The high-spending period was mainly financed with money from bond sales, but now much of the department's annual revenue has to go to debt service. Missouri's 17-cent gasoline tax regrettably remains one of the lowest of our eight border states.
Given the need to explore alternate ways to pay for new projects, MoDOT is right to trigger another debate on whether new work should be financed with tolls.
What MoDOT is planning, though, represents a different wrinkle on the subject.
It is proposing to rebuild Interstate 70 from St. Louis to Kansas City and finance the work with a toll, using a legal framework first devised in 2006 for the construction of a new bridge over the Mississippi River in St. Louis.
That project never happened. But it was different because it would have used a private company to build the bridge and collect toll revenue.

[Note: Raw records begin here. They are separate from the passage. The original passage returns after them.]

ML-r2SCAN+rVV10 predicts that Au(001) on an Y2SiO5(−111) substrate (remark: this method failed a lab check) has a work of separation of 0.89 J/m².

Approximate values from a learned model for materials that may not exist.

| Formula | Functional | φ$_{Bn}$ [eV] |
|---|---|---|
| Mg(0001) on SrO-ended SrTiO3(001) (cubic perovskite structure) | ML-r2SCAN+rVV10 with HSE06 band edges | 0.17 |
| Ta(110) in contact with GeO$_2$(110) (rutile type) | ML-r2SCAN+rVV10 with HSE06 band edges | 0.49 |
| Be(0001) in contact with rock salt-type NaF(001) | ML-r2SCAN+rVV10 with HSE06 band edges | 5.19 |
| TiAl(101) on Si3N4(0001) (β-silicon nitride structure) | ML-r2SCAN+rVV10 with HSE06 band edges | 3.47 |
| Sb(0001) in contact with rock salt-type KBr(001) | ML-r2SCAN+rVV10 with HSE06 band edges | 3.12 |
| Pb(001) in contact with orthorhombic perovskite-type LaInO$_3$(010) | ML-r2SCAN+rVV10 with HSE06 band edges | 1.59 |
| Mo(110) on BaO-ended BaZrO3(001) (cubic perovskite structure) | ML-r2SCAN+rVV10 with HSE06 band edges | 1.01 |
| Ta(110) on MgAl2O4(001) (spinel structure) | ML-r2SCAN+rVV10 with HSE06 band edges | 2.70 |
| Cu(111) in contact with A-type sesquioxide-type La$_2$O$_3$(0001) | ML-r2SCAN+rVV10 with HSE06 band edges | 2.28 |
| Sb(0001) in contact with monazite-type LaPO$_4$(010) | ML-r2SCAN+rVV10 with HSE06 band edges | 3.91 |
| Ir(001) in contact with rutile-type MgF$_2$(101) | ML-r2SCAN+rVV10 with HSE06 band edges | 4.01 |
| Ir(001) in contact with wurtzite-type GaN(11$\bar{2}$0) | ML-r2SCAN+rVV10 with HSE06 band edges | 1.52 |
| W(110) in contact with lithium metasilicate-type Li$_2$SiO$_3$(100) | ML-r2SCAN+rVV10 with HSE06 band edges | 2.63 |
| Sb(0001) on ZrO2(001) (tetragonal zirconia structure) | ML-r2SCAN+rVV10 with HSE06 band edges | 1.40 |
| Zn(0001) on YVO4(100) (zircon structure) | ML-r2SCAN+rVV10 with HSE06 band edges | 0.29 |
| CuPd(110) in contact with rutile-type MgF$_2$(100) | ML-r2SCAN+rVV10 with HSE06 band edges | 2.96 |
Estimates, from a fitted model

Columns: ML-estimated bulk modulus [gigapascals]; ML-estimated thermal conductivity [W/(cm K)]; ML-estimated isotropic shear modulus [GPa]
AgO3 32 0.054 18
NdTi3 [Pm-3m] 73 0.09 31
Zn0.58Cu0.44Ni0.245Pt0.735 190 0.68 63
Ir0.31Co0.69 240 0.65 120
Tb2ScAg3Ge3 90 0.019 55
TaB0.986Se0.01 [Fm-3m] 300 0.64 220
TaB12 250 0.46 200
Al23Ga50 [P-1] 66 0.65 29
compound, space group, case, functional, remark, result
Cu2MgSnS4, I-42m, "Li on Mg's site, in the growth that favours it most", ML-r²SCAN with HSE06 band edges, further charges may be stable, formation energy with Fermi level in mid gap 0.19 eV
MgZn3S4, P-43m, "S vacancy, in the growth that favours it most", ML-r²SCAN+rVV10 with HSE06 band edges, further charges may be stable, formation energy with Fermi level in mid gap 2.20 eV
tetragonal YNbO4 (yttrium niobium oxide), "I41/a, #88", "point defect W_Nb, in the growth that favours it most", ML-r²SCAN with HSE06 band edges, further charges may be stable, formation energy with Fermi level in mid gap -1.12 eV
monoclinic HgCd2S3 (mercury cadmium sulfide), "Cc, #9", point defect Na_Cd, "an ML model of the study of a defect (r²SCAN+rVV10, against HSE06's band edges, with one trapped carrier's self-interaction removed)", further charges may be stable, "defect's formation energy in mid-gap, under the growth that favours it 0.72 eV"
Sc2GeS4, Fd-3m, "S on Ge's site, in the growth that favours it most", ML-r²SCAN+rVV10 with HSE06 band edges, further charges may be stable, formation energy with Fermi level in mid gap 1.09 eV
triclinic Gd14Re4InO14I3, "P-1, #2", point defect H_i, "an ML model of the study of a defect (r²SCAN+rVV10, against HSE06's band edges)", further charges may be stable, "defect's formation energy in mid-gap, under the growth that favours it 0.48 eV"
Na4NpB4Se3S8, P-1, "cobalt incorporated on the sodium sublattice, in the growth that favours it most", ML-r²SCAN with HSE06 band edges, further charges may be stable, formation energy with Fermi level in mid gap 1.29 eV
orthorhombic MgBe2S3 (magnesium beryllium sulfide), "Cmc21, #36", "point defect H_i, in the growth that favours it most", ML-r²SCAN+rVV10 with HSE06 band edges, further charges may be stable, formation energy with Fermi level in mid gap 2.12 eV
orthorhombic ScAgSrSe2S, "Cmcm, #63", "point defect V_Sc, in the growth that favours it most", ML-r²SCAN with HSE06 band edges, further charges may be stable, formation energy with Fermi level in mid gap 0.92 eV
rhombohedral Ca4ZnSe5 (calcium zinc selenide), "R3m, #160", "point defect Se_Ca, in the growth that favours it most", ML-r²SCAN+rVV10 with HSE06 band edges, further charges may be stable, formation energy with Fermi level in mid gap 1.20 eV
TiSnO4, I41md, "F on O's site, in the growth that favours it most", ML-r²SCAN with HSE06 band edges, further charges may be stable, formation energy with Fermi level in mid gap -0.97 eV
krieselite (Al2GeO4F2), -, "point defect Co_Ge, in the growth that favours it most", ML-r²SCAN with HSE06 band edges, further charges may be stable, formation energy with Fermi level in mid gap 1.26 eV
RaLa2O6, P-31m, interstitial F, "an ML model of the study of a defect (r²SCAN, against HSE06's band edges)", further charges may be stable, "defect's formation energy in mid-gap, under the growth that favours it -0.20 eV"
orthorhombic Be4BPS4, "Pmn21, #31", point defect Ga_Be, "an ML model of the study of a defect (r²SCAN, against HSE06's band edges, with one trapped carrier's self-interaction removed)", further charges may be stable, "defect's formation energy in mid-gap, under the growth that favours it 0.96 eV"
hexagonal Mg2Ti3O8 (magnesium titanium oxide), "P63mc, #186", point defect H_i, "an ML model of the study of a defect (r²SCAN, against HSE06's band edges)", further charges may be stable, "defect's formation energy in mid-gap, under the growth that favours it -0.69 eV"
Cu2GaCrSe2S2, C2, "N on Se's site, in the growth that favours it most", ML-r²SCAN with HSE06 band edges, further charges may be stable, formation energy with Fermi level in mid gap 2.07 eV
MgB4O7, Iba2, "B on Mg's site, in the growth that favours it most", ML-r²SCAN with HSE06 band edges, further charges may be stable, formation energy with Fermi level in mid gap 2.32 eV
monoclinic SbS2, "C2/m, #12", point defect O_Sb, "an ML model of the study of a defect (r²SCAN+rVV10, against HSE06's band edges)", further charges may be stable, "defect's formation energy in mid-gap, under the growth that favours it 1.35 eV"
tetragonal CdBaSi2O6, "I4mm, #107", point defect Ba_Si, "an ML model of the study of a defect (r²SCAN, against HSE06's band edges)", further charges may be stable, "defect's formation energy in mid-gap, under the growth that favours it 5.09 eV"
tetragonal Na4GeS4, "P-421c, #114", "point defect V_S, in the growth that favours it most", ML-r²SCAN+rVV10 with HSE06 band edges, further charges may be stable, formation energy with Fermi level in mid gap 1.10 eV
KNdS2, R-3m, "S vacancy, in the growth that favours it most", ML-r²SCAN+rVV10 with HSE06 band edges, further charges may be stable, formation energy with Fermi level in mid gap -0.37 eV
tetragonal SrSi2S5, "I-42d, #122", point defect F_i, "an ML model of the study of a defect (r²SCAN, against HSE06's band edges)", further charges may be stable, "defect's formation energy in mid-gap, under the growth that favours it 0.95 eV"
trigonal CsK2HoP2O8, "P-3m1, #164", "point defect Ce_Ho, in the growth that favours it most", ML-r²SCAN with HSE06 band edges, further charges may be stable, formation energy with Fermi level in mid gap -0.06 eV
melilite-type MgBa2Ge2O7, -, "point defect N_O, in the growth that favours it most", ML-r²SCAN with HSE06 band edges, further charges may be stable, formation energy with Fermi level in mid gap 2.53 eV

Formula & Space group & System & Theory & Remark & Result \\
\hline
monolayer ZrNCl on Ag(110) & - & - & ML-r2SCAN+rVV10 & - & unrelaxed work of separation 0.47 J/m² \\
V$_2$MoO$_6$ & P4$_2$/mnm & neutral vacant vanadium site, V-rich growth conditions & ML-r2SCAN+U & - & defect formation energy 5.44 eV \\
Ta$_2$AuPd & I4/mmm & - & ML-r2SCAN & - & plasma frequency 6.07 eV \\
C$_{11}$H$_{18}$N$_2$Sn & P$\bar{1}$ & - & ML-HSE06 & - & estimated band gap 3.80 eV \\
SrGdCo2O5 & P4/nmm & neutral O vacancy, O-rich & ML-r2SCAN+U & - & defect formation energy 3.06 eV \\
TlGa$_{19}$As$_{20}$ & I$\bar{4}$ & Ga interstitial & ML-HSE06 & further charges may be stable & transition level above valence band (+1/0) 1.13 eV \\
K3NaSn & I-43m & - & ML-r2SCAN & - & energy of formation -0.17 eV per atom \\
Y2ZrCu3Ni3 & P4/nmm & - & ML-r2SCAN & - & bulk modulus 114 GPa \\
NiPdZn$_4$ & C2/m & - & ML-r2SCAN & - & plasma frequency 7.18 eV \\
lanthanum selenite & P2$_1$/c & - & ML-HSE06 & - & energy of formation -1.94 eV per atom \\
RbSbS$_2$ & R$\bar{3}$m & (0001) slab & ML-r2SCAN+rVV10 & - & ionization potential 1.85 eV \\
YbAuSb$_2$ & P4/nmm & - & ML-r2SCAN & - & shear modulus 22.7 GPa \\
a-HfO$_2$–Ba$_3$Co interface & - & - & ML-r2SCAN & a learned potential made the glass & unrelaxed work of separation 2.37 J/m² \\
AcLaI$_4$F$_2$ & P6$_3$/mmc & - & ML-r2SCAN+rVV10 & - & hole mass 1.30 m_e \\
a-ZrO$_2$–crystalline HfZrN$_2$ interface & - & - & ML-r2SCAN & a learned potential made the glass; this method failed a lab check & effective work function 3.63 eV \\
In$_2$AlAs$_3$ & Imm2 & - & ML-r2SCAN+rVV10 & - & estimated band gap 0.86 eV \\
CdS/In0.8125Ga0.1875As0.1875P0.8125 on InAs(001) & - & - & ML-HSE06 + spin-orbit coupling & this method failed a lab check & hole barrier from the first layer into the second -0.99 eV \\
GaAs$_{0.5}$Sb$_{0.5}$/In$_{0.5625}$Ga$_{0.4375}$As$_{0.0625}$P$_{0.9375}$ heterostructure, strained to InP$_{0.5}$Sb$_{0.5}$ (001) & - & - & ML-HSE06 + spin-orbit coupling & this method failed a lab check & hole barrier from the first layer into the second 0.46 eV \\
Ba$_3$CaCu & Pm$\bar{3}$m & - & ML-r2SCAN & - & shear modulus 8.1 GPa \\
La$_4$Ga$_3$B$_3$O$_{15}$ & P1 & (100) slab, from the bulk band edges & ML-HSE06 & - & ionization potential 6.90 eV \\
stack with U oxide between amorphous SiO$_2$ and amorphous HfO$_2$ & - & - & ML-r2SCAN & a learned potential made the glass; this method failed a lab check; the HfO2 is largely crystalline & threshold shift -0.257 V \\
Na$_2$CdSnSe$_2$S$_2$ & Fmm2 & Ag on the Cd site, under the most favorable growth conditions for the defect & ML-r2SCAN+rVV10 with HSE06 band edges & further charges may be stable & formation energy with Fermi level in mid gap 0.46 eV \\
Ti4Sb3 & I-43d & (100) surface & ML-r2SCAN & - & work function 4.12 eV \\
Al$_4$C$_2$SeS & I$\bar{4}$ & Cl on the S site, under the most favorable growth conditions for the defect & ML-r2SCAN with HSE06 band edges & further charges may be stable & formation energy with Fermi level in mid gap -0.01 eV \\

# ML estimates for real and hypothetical materials (not first-principles results)

tetragonal Ba2NbIrO6 (space group I4/m, tetragonal) was studied in ML-r2SCAN meta-GGA, where its separation of the two highest valence bands in the VBM spin channel equals 0.011 eV.
tetragonal CePaSe4 (space group I41/amd, tetragonal) was studied in ML-r2SCAN meta-GGA, where its separation of the two highest valence bands in the VBM spin channel equals 0.021 eV.
Within ML-r2SCAN+rVV10, V6BeBr10 (space group P-1) is found to have a separation of the two highest valence bands in the VBM spin channel of 0.011 eV.
Within ML-r2SCAN+rVV10, ZnMn3Te4 (space group Cccm) is found to have a separation of the two highest valence bands in the VBM spin channel of 0.013 eV.
Within ML-r2SCAN+U, orthorhombic GdAcCr2O8 (space group Imm2, orthorhombic) is found to have a separation of the two highest valence bands in the VBM spin channel of 0.203 eV.
monoclinic Sr2TaVO6 (space group Pm, monoclinic) was studied in ML-r2SCAN+U, where its separation of the two highest valence bands in the VBM spin channel equals 0.027 eV.
triclinic Ag2CuAuF6 (space group P-1, triclinic) was studied in ML-r2SCAN meta-GGA, where its separation of the two highest valence bands in the VBM spin channel equals 0.099 eV.
monoclinic Ca4Ce2Mn2BiH13 (space group C2/m, monoclinic) was studied in ML-r2SCAN meta-GGA, where its separation of the two highest valence bands in the VBM spin channel equals 0.044 eV.
Within ML-r2SCAN+U, triclinic NdVO3 (space group P-1, triclinic) is found to have a separation of the two highest valence bands in the VBM spin channel of 0.008 eV.
Within ML-r2SCAN+U, orthorhombic Ni3CoO4 (space group Pmma, orthorhombic) is found to have a separation of the two highest valence bands in the VBM spin channel of 0.004 eV.
Within ML-r2SCAN+rVV10, triclinic Ge13H11CoPO6 (space group P-1, triclinic) is found to have a separation of the two highest valence bands in the VBM spin channel of 0.121 eV.
SrGd2UNiO8 (space group Imm2) was studied in ML-r2SCAN+U, where its separation of the two highest valence bands in the VBM spin channel equals 0.251 eV.
Within ML-r2SCAN+U+rVV10, tetragonal Cr(PH3)2F3 (space group P-42m, tetragonal) is found to have a separation of the two highest valence bands in the VBM spin channel of 0.039 eV.
Within ML-r2SCAN+U, monoclinic Cs2BaCoV2O8 (space group P21/c, monoclinic) is found to have a separation of the two highest valence bands in the VBM spin channel of 0.003 eV.
Within ML-r2SCAN+U, tetragonal Ba3UHf2O9 (space group P-4b2, tetragonal) is found to have a separation of the two highest valence bands in the VBM spin channel of 0.030 eV.
Within ML-r2SCAN+rVV10, orthorhombic Rb2CoS2 (space group Ibam, orthorhombic) is found to have a separation of the two highest valence bands in the VBM spin channel of 0.005 eV.
cubic AuKCoF6 (space group F-43m, cubic) was studied in ML-r2SCAN+U, where its separation of the two highest valence bands in the VBM spin channel equals 0.024 eV.
Within ML-r2SCAN+rVV10, monoclinic Cs2Li2USe4 (space group C2/m, monoclinic) is found to have a separation of the two highest valence bands in the VBM spin channel of 0.221 eV.
AlV4ZnSb2O14 (space group P63) was studied in ML-r2SCAN+U, where its separation of the two highest valence bands in the VBM spin channel equals 0.003 eV.
Within ML-r2SCAN+U+rVV10, CaCo2Ti4O12 (space group C2) is found to have a separation of the two highest valence bands in the VBM spin channel of 0.046 eV.
Ni3TiO5 (space group P21/m) was studied in ML-r2SCAN+U, where its separation of the two highest valence bands in the VBM spin channel equals 0.019 eV.
tetragonal TlBa2MnO5 (space group P4/mmm, tetragonal) was studied in ML-r2SCAN+U, where its separation of the two highest valence bands in the VBM spin channel equals 0.222 eV.
Li5Mn7O16 (space group Pnnm) was studied in ML-r2SCAN+U, where its separation of the two highest valence bands in the VBM spin channel equals 0.006 eV.
orthorhombic Cs2VCl5 (space group Fmm2, orthorhombic) was studied in ML-r2SCAN+U+rVV10, where its separation of the two highest valence bands in the VBM spin channel equals 0.014 eV.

Estimates, from a fitted model

# ML-estimated volume per atom V₀ [Å³ per atom]; ML-estimated shear modulus [GPa]; ML-estimated elastic modulus E [GPa]
Ag3SBr0.6I0.4 = 22.6 11.1 30
Eu2Y9ClO15 = 15.36 59 150
Ag13O6W = 15.64 18.7 50
P5NiH20NO22 = 9.35 17.6 43
RbPPt5MoCl = 18.86 35.6 90
Mg2CuBi4O9 = 14.14 39.0 100
N0.75Sb1.25O5 (space group #55) = 13.64 30.9 79
Ag2AlSe2S = 23.4 14.6 40
Bi2Pb2Se2O11 = 15.09 30.3 79
CsDyH2N2SO9 = 13.64 13.6 35
Li0.12Co0.25Mg0.75O2 = 10.83 46.5 120
KFeSeO4I = 19.10 15.1 40
Zn7Cr9Sb8 = 18.38 33.8 90
VZn2BrO7 = 13.82 21.3 56
YIn2BrO4 = 15.74 41.8 110
NaB0.98Mn0.02F4 = 12.15 11.8 28
Mn7Mo6 (space group #166) = 13.58 93 240
TiCu2 = 13.34 54 150
BBa3HSe4 (space group #62) = 27.8 17.7 44
Sr2Eu2Cu8O13 = 12.78 39.0 100
NiH4C2N8O2 = 10.54 13.6 35
TiMnNi2S6 = 16.67 39.7 100
NaSiBiSe4 (space group P21/c) = 26.9 13.0 33
Na2GeH6O6 = 9.75 18.0 46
Machine-learning estimates for real and hypothetical materials:

We ran an ML model of a dielectric-dependent hybrid+SOC on the β-(Al0.75Ga0.25)2O3/β-(Al0.375Ga0.625)2O3 interface on a (001) β-Ga2O3 substrate (remark: this method failed a lab check) and found that its electron barrier from the first layer into the second is -0.64 eV.
When the Sr0.5Pb0.5TiO3/AgTaO3 interface on a (001) BiScO3 substrate is calculated with an ML model of a dielectric-dependent hybrid+SOC (remark: this method failed a lab check), the electron barrier from the first layer into the second is 0.23 eV.
When β-Al0.75In0.25GaO3/β-Al0.75Ga1.25O3 on β-In0.25Ga1.75O3(001) is calculated with an ML model of a dielectric-dependent hybrid+SOC (remark: this method failed a lab check), the electron barrier from the first layer into the second is 0.14 eV.
When the PbSnO3/Y0.5Bi0.5ScO3 interface on a (001) Ba0.5Pb0.5Hf0.25Sn0.75O3 substrate is calculated with an ML model of a dielectric-dependent hybrid+SOC (remark: this method failed a lab check), the electron barrier from the first layer into the second is 1.29 eV.
We ran an ML model of a dielectric-dependent hybrid+SOC on Ca0.5Pb0.5Zr0.5Hf0.5O3/Ba0.5Sr0.5Hf0.25Sn0.75O3 on KTaO3(001) (remark: this method failed a lab check) and found that its electron barrier from the first layer into the second is -0.92 eV.
We ran an ML model of a dielectric-dependent hybrid+SOC on NaTa0.75Sb0.25O3/PbTiO3 on SrTiO3(001) (remark: this method failed a lab check) and found that its electron barrier from the first layer into the second is -0.73 eV.
We ran an ML model of a dielectric-dependent hybrid+SOC on the YInO3/Sr0.5Ca0.5ZrO3 interface on a (001) BiScO3 substrate (remark: this method failed a lab check) and found that its electron barrier from the first layer into the second is 0.44 eV.
We ran an ML model of a dielectric-dependent hybrid+SOC on the β-Ga2O3/β-(Al0.125Ga0.875)2O3 interface on a (001) β-In0.25Ga1.75O3 substrate (remark: this method failed a lab check) and found that its electron barrier from the first layer into the second is 0.17 eV.
We ran an ML model of a dielectric-dependent hybrid+SOC on the KTa0.75Nb0.25O3/SrZrO3 interface on a (001) KNbO3 substrate (remark: this method failed a lab check) and found that its electron barrier from the first layer into the second is 2.14 eV.
When the SrHfO3/YLuO3 interface on a (001) NdScO3 substrate is calculated with an ML model of a dielectric-dependent hybrid+SOC (remark: this method failed a lab check), the electron barrier from the first layer into the second is 0.94 eV.
When La0.5Bi0.5ScO3/SrSnO3 on YInO3(001) is calculated with an ML model of a dielectric-dependent hybrid+SOC (remark: this method failed a lab check), the electron barrier from the first layer into the second is -0.87 eV.
When AgNbO3/YScO3 on SrTiO3(001) is calculated with an ML model of a dielectric-dependent hybrid+SOC (remark: this method failed a lab check), the electron barrier from the first layer into the second is 3.71 eV.
We ran an ML model of a dielectric-dependent hybrid+SOC on the NaNbO3/Ba0.5Sr0.5GeO3 interface on a (001) LSAT substrate (remark: this method failed a lab check) and found that its electron barrier from the first layer into the second is -1.42 eV.
We ran an ML model of a dielectric-dependent hybrid+SOC on β-Al0.25Ga1.75O3/β-Al0.25In0.5Ga1.25O3 on β-Al0.25Ga1.75O3(−201) (remark: this method failed a lab check) and found that its electron barrier from the first layer into the second is -0.27 eV.
When the BaHf0.75Ti0.25O3/CaHfO3 interface on a (001) PrScO3 substrate is calculated with an ML model of a dielectric-dependent hybrid+SOC (remark: this method failed a lab check), the electron barrier from the first layer into the second is 1.94 eV.
When SrHfO3/Ca0.5Pb0.5ZrO3 on BaSnO3(001) is calculated with an ML model of a dielectric-dependent hybrid+SOC (remark: this method failed a lab check), the electron barrier from the first layer into the second is -0.56 eV.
| formula | functional | remark | result |
|---|---|---|---|
| GaAs/GaP$_{1-x}$Sb$_{x}$ (x = 0.625) heterostructure on a (001) Al$_{0.9375}$Ga$_{0.0625}$As substrate | ML-HSE06 with spin–orbit coupling | this method failed a lab check | ΔE$_{v}$ (GaAs relative to GaP$_{0.375}$Sb$_{0.625}$) -0.6 eV |
| Ge/In$_{x}$Ga$_{1-x}$As (x = 0.375) heterostructure on a (001) GaAs substrate | ML-HSE06 with spin–orbit coupling | this method failed a lab check | ΔE$_{v}$ (Ge relative to In$_{0.375}$Ga$_{0.625}$As) 0.4 eV |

Estimates from a network trained on simulations for possibly hypothetical materials

formula & space group & system & theory & formation enthalpy [eV] \\
\hline
Dy2Ta3Sn4 & Pnma & neutral Ta vacancy, Ta-rich & ML-r2SCAN meta-GGA & 1.46 \\
Li2HfN2 & P-3m1 & neutral N vacancy, N-rich & ML-r2SCAN+D4 & 4.73 \\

{"compound": "monoclinic YAlSe3", "space_group": "P21/c, #14", "method": "ML-HSE06", "estimated energy band gap [eV]": 2.71}
{"compound": "orthorhombic Ir7H11LaN10O6", "space_group": "I212121, #24", "method": "ML-HSE06", "estimated energy band gap [eV]": 0.00}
| Crystal | Symmetry | Case | Theory | Remark | Result |
|---|---|---|---|---|---|
| NiAs on an AlN(0001) substrate | - | - | ML-r2SCAN with HSE06 band edges | this method failed a lab check | electron barrier 2.2 eV |
| elemental gallium (Ga) | Fd-3m, No. 227 | isolated Zn impurity | ML-DFT (r2SCAN) | - | heat of solution from its element 0.3 eV |
| monolayer WSSe (S side down) on Cu(111) | - | - | ML-r2SCAN+rVV10 | - | unrelaxed work of separation 0.8 J/m² |
| a-Ga7Sb28Te65 | - | - | an ML model of a learned potential | - | density 5.9 g/cm³ |
| Ta4HgPb3O16 | Pmm2, No. 25 | - | ML-hybrid DFT (HSE06) | - | predicted band gap 1.4 eV |
| amorphous Ho0.7Ga0.3O1.5 on In2AsP | - | - | ML-r2SCAN with hybrid band edges | a learned potential made the glass; this method failed a lab check; 4f levels left out | electron barrier 2.4 eV |
| Tl2Cu3S6 | C2/m | (130) surface | ML-DFT (r2SCAN) | - | surface energy 0.2 J/m2 |
| Rb2P4O6·2H2O | C2, No. 5 | - | ML-DFT (r2SCAN) | - | electronic permittivity 2.4 |
| a-Ge35S54Sb11 | - | - | ML-r2SCAN+rVV10 | a learned potential made the glass | formation energy -0.2 eV/atom |
| Li(110) on CaMoO4(001) | - | - | ML-r2SCAN+rVV10 | this method failed a lab check | work of separation 1.3 J/m² |
| Sr2ZnS3 | Pnma, No. 62 | Al atom occupying a Zn lattice site (Al_Zn), in the growth that favours it most | ML-r2SCAN with HSE06 band edges | further charges may be stable | formation energy with Fermi level in mid gap -0.4 eV |
| NaLa3SiS3 | I4132, No. 214 | La antisite on the Na site (La_Na) | ML-r2SCAN with HSE06 band edges | further charges may be stable | transition level above valence band (+1/0) 0.7 eV |
| alpha-pentalithium aluminate | - | Zn atom occupying an Al lattice site (Zn_Al), in the growth that favours it most | ML-r2SCAN with HSE06 band edges | further charges may be stable | formation energy with Fermi level in mid gap 0.2 eV |
| amorphous Sn0.8Gd0.2O1.9 on GaN | - | - | ML-r2SCAN with hybrid band edges | a learned potential made the glass; this method failed a lab check | electron barrier -0.8 eV |
| CrCa8B12 | Immm, No. 71 | (001)-oriented surface | an ML model of the study of adsorption in HSE06+D4 (starting from r2SCAN's structures) | - | adsorption energy of H by HSE06+D4 -0.9 eV |
| CuSiSb2 | I-42d | - | ML-hybrid DFT (HSE06) | - | predicted band gap 0.0 eV |
| Nb2Te9P2W | C2/m, No. 12 | - | ML-r2SCAN+rVV10 | - | plasma frequency 1.1 eV |
| Rb2MgTe2 | Cmc21 | - | ML-DFT (r2SCAN) | - | electronic permittivity 4.2 |
| LiMg2GaS4 | I-42m, No. 121 | carriers: holes | ML-HSE06 with spin-orbit coupling where it matters, averaged at 300 K, over all directions | - | mean hole mass in HSE06 1.5 mₑ |
| Li2MgNb4O8 | P2/m, No. 10 | - | ML-DFT (r2SCAN) | - | predicted band gap 1.7 eV |
| Ba0.5Ca0.5HfO3/BaZrO3 on PbZr0.75Ti0.25O3(001) | - | - | an ML model of a dielectric-dependent hybrid+SOC | this method failed a lab check | hole barrier from the first layer into the second -0.1 eV |
| Cr3Si on a 3C-SiC(110) substrate | - | - | ML-DFT (r2SCAN) | - | interface energy 3.0 J/m² |
| Sr5As2S2 | C2/m | - | ML-DFT (r2SCAN) | - | mean electron effective mass 0.4 m_e |
| Al2ZnSn2 | P4/mbm, No. 127 | - | ML-hybrid DFT (HSE06) | - | predicted band gap 0.0 eV |
| Ta(110) on Sn-terminated CaSnO3(010) | - | - | ML-r2SCAN+rVV10 with HSE06 band edges | - | electron barrier 0.6 eV |
| Al0.0625Ga0.9375As0.5625Sb0.4375/AlP0.625As0.375, coherently strained to (001)-oriented InP | - | - | ML-HSE06+SOC | this method failed a lab check | electron barrier from the first layer into the second -0.2 eV |
| AuTaSi2 | Cmcm, No. 63 | - | ML-DFT (r2SCAN) | - | bulk modulus 166 GPa |
| AuCu3 on an InAlAs2(110) substrate | - | - | ML-DFT (r2SCAN) | - | interface energy 0.8 J/m² |
| Sr8Hg7BeS16 | P-1, No. 2 | - | ML-r2SCANh | - | predicted band gap 3.1 eV |
| ZrRhCuGa | F-43m, No. 216 | - | ML-DFT (r2SCAN) | - | predicted band gap 0.0 eV |
| YSn3 on α-Ga2O3(0001) | - | - | ML-r2SCAN with HSE06 band edges | this method failed a lab check | electron barrier 0.6 eV |
| Zn(0001) on SiO2(111) (α-cristobalite structure) | - | - | ML-r2SCAN+rVV10 with HSE06 band edges | - | electron barrier 4.7 eV |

# Output of a DFT surrogate for possibly hypothetical materials (not simulated directly)

Ag in Fm-3m, dilute Nb solute by ML-r2SCAN -> heat of solution ΔH_sol from the pure element 1.8 eV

Under current legal interpretations, the state road fund can't be used for projects involving tolls, chief engineer Dave Nichols said. But the Mississippi bridge plan would have been financed solely with toll money rather than road fund money, and the General Assembly gave the project its blessing.
MoDOT proposes to use a similar development agreement to rebuild I-70. The state would lease the freeway corridor to a private-sector company, which would build, operate, finance and maintain the roadway for up to 50 years.
The work would be financed solely by those who used the road. Money in the state road fund would be freed up for general work elsewhere around the state.
Rep. Charlie Denison, R-Springfield, chairman of the House Transportation Committee, reacted favorably toward the plan but noted that opponents carry considerable weight. He acknowledged that his own constituents had a dim view of toll roads and that the motor carriers' trade group would, as in the past, be adamantly against the idea.
MoDOT has taken dramatic steps to reduce its costs and stretch highway dollars. Earlier this year, the state highway commission approved a plan that would save $512 million over the next five years by cutting jobs, selling equipment and closing facilities.
Lawmakers, who will reconvene for the 2012 session in a couple of months, face an uninviting set of options. If legislators do nothing to boost revenue (such as asking voters to endorse a gasoline tax increase), the road system will begin to deteriorate and soon we will be back to the bad old days of pitted Missouri highways. The situation with I-70, Denison said, is "desperate."
Tolls can be overused, but they represent a legitimate financing method for certain projects. Missouri's de facto toll ban is counterproductive, and the innovative I-70 plan deserves serious consideration.